Searching a whole online website if pages are not indexed?

Hi there,

I am wondering if it is possible to search for a key word on an entire website if certain pages are not indexed or there is no search on the site? Would this be in anyway possible?

Any thought would be great, thanks!

In code, or just from a browser? I could see how it might be possible (but not necessarily easy) to write some code to crawl the site, extract the visible data, and then perform the search. I could also think of a few ways that the site owner could prevent that, or at least make it difficult.

It would be from the browser or code or cmd I guess?
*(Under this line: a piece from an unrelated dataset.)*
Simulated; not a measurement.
{"formula": "SrPdAg2In", "space_group": "Imm2", "property": "plasma frequency and Fermi velocity", "method": {"name": "r²SCAN", "program": "The DFT code and BoltzTraP2 26.3.1", "known_error": "In our tests on 28 metals, its plasma frequencies missed the measured ones by 13% in the median and were mostly too high, most of all in the magnets Fe and FeSn, at 1.7 and 2.6 times the measured."}, "notes": ["BoltzTraP2 interpolated the bands from 306 irreducible k-points. The sums over the Fermi surface are at 300 K, without spin–orbit coupling. The plasma frequency is Drude's, unscreened. All electrons are taken to have one mean free path λ, which isn't calculated. Correlations that make electrons heavier are left out."], "structure": {"cell": {"a": 4.129, "b": 4.494, "c": 12.463}, "sites": [["Sr", "2a", 0, 0, 0], ["Pd", "2a", 0, 0, 0.401], ["Ag", "2a", 0, 0, 0.6168], ["Ag", "2b", 0, 0.5, 0.2699], ["In", "2b", 0, 0.5, 0.7593]], "relaxed_in": "r²SCAN", "starting_structure": "a calculated one from the Alexandria database"}, "values": {"plasma_frequency_eV": 5.41, "rms_fermi_velocity_1e5_m_per_s": 7.73, "resistivity_times_mean_free_path_1e-16_ohm_m2": 14.1, "lowest_plasma_frequency_eV": 4.87, "highest_plasma_frequency_eV": 5.88, "resistivity_times_mean_free_path_along_best_axis_1e-16_ohm_m2": 12.0, "resistivity_times_mean_free_path_along_worst_axis_1e-16_ohm_m2": 16.8}, "ground_state": {"method": "r²SCAN", "program": "dft", "energy_above_hull_meV_per_atom": 90, "magnetic_order": "none"}, "notes_on_the_results": {"notes": ["The plasma frequency is 5.88 eV along b, 5.44 along a and 4.87 along c, with a root mean square of 5.41. On their own k-mesh, these sums have 0.43 states per eV and atom at the Fermi level.", "The resistivity times λ is 12.0 × 10⁻¹⁶ Ω m² along b, 14.3 along a and 16.8 along c, with a harmonic mean of 14.1."]}, "run_times": {"this_property": ["r²SCAN single point with band energies, 3 runs (5 atoms, 392 k-points): from 20 s (bands at 112 k-points) to 50 s (bands at 320 k-points) on 4 vCPUs (AMD EPYC), summing to 2.0 min.", "BoltzTraP2, band interpolation and Boltzmann transport, 2 runs (5 atoms, 4 bands): 10 s (306 irreducible k-points) and 11 s (112 irreducible k-points) on 4 vCPUs (AMD EPYC).", "Together these used 9.3 vCPU-minutes."]}}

For example, if I wanted to find the word “business” on the entire BBC website (I know that is huge and a keyword would return so many results, but just an example), without using google or the BBC website itself, e.g their own search, how could I do this? Then to return a list of all the URLS that is does appear in. So I guess in a way, Google doesn’t really come into this.

Not sure if that makes sense.

You have two scenarios, one hard, the other harder:

  1. If the site is static, you crawl the site collecting all links and download each page. Then search those pages for your keyword. See CURL() to get started.
  2. If the site isn’t static, the search string you’re looking for may be in a database and only appear on the page given the right secret handshake, or every odd tuesday of the month. If you just process it as in method #1, you may or may not find the keyword you’re looking for. To get all occurrences of the keyword, you would need to be able to provide secret handshakes and run your crawling application every other tuesday to catch that search string.

Not to be pedantic, but if a page is not indexed, there’s a reason. The site owners have decided a) it’s not for public consumption or b) it’s not relevant/current anymore

You can do a site specific search on google for a term (you add site:example.com)

Or if you really want to go down a rabbit hole, you can look into domain specific search engines.

But again, if it’s not indexed, it shouldn’t be considered valid…

Although search engines let you look for content that is in their index, that does not mean the content isn’t actually there.
As for your question, it would be better to start at search engines like DuckDuckGo, Bing, and Yandex and find content there to find websites that are not listed on Google.